Integration with other services
There are several "patterns" that can be adopted when integrating Step Functions with other services. Some examples are:
Request a response: Step Functions will progress to the next state as soon as a HTTP response is received.
Run a job: This pattern allows integrated services such as AWS Batch and AWS ECS to complete a job before the Step Functions move to the next state.
Activities: are used to associate applications hosted anywhere with a task in a state machine. The only requisite is that the application (worker) can make a HTTP request to the state machine. Workers poll the state machine for work by issuing a GetActivityTask request. When work is available the Step Functions will return a response that includes the input for the job and a Task Token which will be used to correlate the application's job result.
Callbacks: Step Functions invoke a service passing a Task Token. The execution of the state machine then pauses until another service calls back the Step Functions with the Task Token. A waiting task can be configured with a heartbeat timeout. In this case, the Task Token will be returned with one of the following API actions: SendTaskSuccess, SendTaskFailure, or SendTaskHeartbeat.
Gotchas
- The max size of the state for each transfer is 256KB. If the state is bigger it must be saved to S3. This limitation is similar to SQS.
- If workflow versioning is required, then it must be done manually. For example, one could redeploy using a different name, or could manually append a version number to the workflow name. This is in stark contrast with AWS Lambda where each upload automatically creates a new version and previous versions are still accessible.

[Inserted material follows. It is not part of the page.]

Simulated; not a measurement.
{"formula": "Ba3Te2O9", "space_group": "P6_3/mmc", "property": "Raman spectrum", "method": {"name": "harmonic modes at Γ, from force constants, Born charges and Raman tensors by perturbation theory in r²SCAN, with Placzek's formula for a powder's areas at 532 nm and 300 K, off resonance", "program": "The DFT code, with our own scripts for the modes, their symmetries and their areas", "known_error": "In our tests on 40 insulators, half of 110 measured Raman lines were met within 1.4%, and nine in ten within 7%; the line of largest area was the one that is measured strongest in 8 of 10 crystals (whose spectra we took from memory), and no efficiency was set against a measured one."}, "notes": ["Strongest means of largest area. Widths aren't calculated, and a narrow line may stand taller.", "Only a few kinds of bond are examined in naming a mode's motion, so it may also stretch others.", "The values leave out spin–orbit coupling.", "The remaining notes are on the crystal's structure and ground state.", "The gap in r²SCAN is typically 20 to 30% too narrow, by our tests."], "structure": {"cell": {"a": 5.88, "c": 14.359}, "sites": [["Ba", "2c", "1/3", "2/3", 0.25], ["Ba", "4f", "1/3", "2/3", 0.5608], ["Te", "4e", 0, 0, 0.1495], ["O", "6h", 0.8572, 0.7144, 0.25], ["O", "12k", 0.1634, 0.3268, 0.0911]], "relaxed_in": "r²SCAN", "starting_structure": "a measured one from the Crystallography Open Database"}, "values": {"lines_allowed_by_symmetry": 19, "strongest_line_cm-1": 757, "strongest_line_percent_of_area": 37, "strongest_line_efficiency_1e-9_per_cm_per_sr": 270, "total_efficiency_1e-9_per_cm_per_sr": 710, "lines": [{"frequency_cm-1": 54, "symmetry": "E2g", "area_percent_of_strongest": "<1", "kinetic_energy_and_motion": "Ba 40%, Te 37%, O 22%; shifts Te₂O₉ groups"}, {"frequency_cm-1": 81, "symmetry": "A1g", "area_percent_of_strongest": 3, "kinetic_energy_and_motion": "Ba 100%"}, {"frequency_cm-1": 99, "symmetry": "E1g", "area_percent_of_strongest": "<1", "kinetic_energy_and_motion": "Ba 90%"}, {"frequency_cm-1": 103, "symmetry": "E2g", "area_percent_of_strongest": 12, "kinetic_energy_and_motion": "Ba 94%"}, {"frequency_cm-1": 118, "symmetry": "E1g", "area_percent_of_strongest": 5, "kinetic_energy_and_motion": "Te 46%, O 44%; turns Te₂O₉ groups"}, {"frequency_cm-1": 130, "symmetry": "E2g", "area_percent_of_strongest": 6, "kinetic_energy_and_motion": "Ba 65%, Te 21%"}, {"frequency_cm-1": 216, "symmetry": "E1g", "area_percent_of_strongest": 3, "kinetic_energy_and_motion": "O 66%, Te 34%; bends Te₂O₉ groups"}, {"frequency_cm-1": 227, "symmetry": "E2g", "area_percent_of_strongest": "<1", "kinetic_energy_and_motion": "O 100%; bends Te₂O₉ groups"}, {"frequency_cm-1": 277, "symmetry": "A1g", "area_percent_of_strongest": 29, "kinetic_energy_and_motion": "Te 77%, O 23%; bends Te₂O₉ groups"}, {"frequency_cm-1": 296, "symmetry": "E1g", "area_percent_of_strongest": 20, "kinetic_energy_and_motion": "O 100%; bends Te₂O₉ groups"}, {"frequency_cm-1": 303, "symmetry": "E2g", "area_percent_of_strongest": 19, "kinetic_energy_and_motion": "O 95%; bends Te₂O₉ groups"}, {"frequency_cm-1": 430, "symmetry": "E2g", "area_percent_of_strongest": "<1", "kinetic_energy_and_motion": "O 82%, Te 18%; bends Te₂O₉ groups"}, {"frequency_cm-1": 438, "symmetry": "A1g", "area_percent_of_strongest": 8, "kinetic_energy_and_motion": "O 86%; bends Te₂O₉ groups"}, {"frequency_cm-1": 444, "symmetry": "E1g", "area_percent_of_strongest": 2, "kinetic_energy_and_motion": "O 97%; stretches Te–O antisymmetrically"}, {"frequency_cm-1": 519, "symmetry": "E2g", "area_percent_of_strongest": 4, "kinetic_energy_and_motion": "O 96%; stretches Te–O"}, {"frequency_cm-1": 632, "symmetry": "A1g", "area_percent_of_strongest": 26, "kinetic_energy_and_motion": "O 99%; stretches Te–O symmetrically"}, {"frequency_cm-1": 694, "symmetry": "E2g", "area_percent_of_strongest": 11, "kinetic_energy_and_motion": "O 88%; stretches Te–O antisymmetrically"}, {"frequency_cm-1": 695, "symmetry": "E1g", "area_percent_of_strongest": 18, "kinetic_energy_and_motion": "O 89%; stretches Te–O antisymmetrically"}, {"frequency_cm-1": 757, "symmetry": "A1g", "area_percent_of_strongest": 100, "kinetic_energy_and_motion": "O 92%; stretches Te–O symmetrically"}], "optical_modes_by_where_symmetry_allows_them": {"Raman": "5A1g + 6E1g + 8E2g", "infrared": "5A2u + 7E1u", "neither Raman nor infrared": "A1u + 2A2g + 6B1g + 2B1u + B2g + 5B2u + 6E2u"}, "mean_electronic_permittivity": 3.58}, "ground_state": {"method": "r²SCAN", "program": "dft", "energy_above_hull_meV_per_atom": 0, "magnetic_order": "none"}, "notes_on_the_results": {"notes": ["In the vibration at 757 cm⁻¹, with the largest move of an atom taken as 0.1 Å, the first-order changes of length include −0.01 to +0.11 Å for Te–O (1.86 to 2.05 Å long, and changing most at 1.86) and −0.09 to 0.00 Å for Ba–O (2.78 to 3.34 Å long, and changing most at 2.78).", "For the three strongest lines, the sites with at least 15% of the kinetic energy are: O2 (92%) in the A1g line at 757 cm⁻¹; Te (77%) and O2 (23%) in the A1g line at 277 cm⁻¹; O1 (98%) in the A1g line at 632 cm⁻¹. An element's sites are numbered in the structure's order.", "A separate calculation of its harmonic spectrum, by frozen waves, found no imaginary mode at its own wavevectors."]}, "run_times": {"this_property": ["r²SCAN DFPT Γ-point phonons, permittivity and Born charges with their ground state (28 atoms, 32 k-points, further k-points of its own for the field's response): 91 s on 16 vCPUs (AMD EPYC).", "r²SCAN DFPT Raman tensors and χ⁽²⁾ with their ground state (28 atoms, 18 k-points, 32-point k-mesh for the density and further k-points of its own for the field's response): 2.4 min on 16 vCPUs (AMD EPYC).", "Together these used 63 vCPU-minutes."]}}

- Updates to step functions will only apply to new executions, they won't impact executions that are already in progress.
- Step Functions is not suitable for synchronous processing of a request where the client requires an immediate response.
- The 'at least once' guarantee of step functions within an Express Workflow requires the idempotency of each step.
- There's no resume from failure out-of-the box therefore if you require this functionality this has to be designed and implemented into your workflow.
- Step functions can be locally tested in a Docker container however it may require a fair amount of configuring to set this up correctly. This article may provide a good starting point.
- State transition information for an existing workflow execution can only be viewed in Console and isn't accessible via APIs. If an application requires state transition information to be persisted this would have to be designed into the workflow.
- Step Functions can be nested which may create complex workflows which may be difficult to debug and cause unexpected side effects. When designing a workflow consideration should be made to keep it as simple as possible.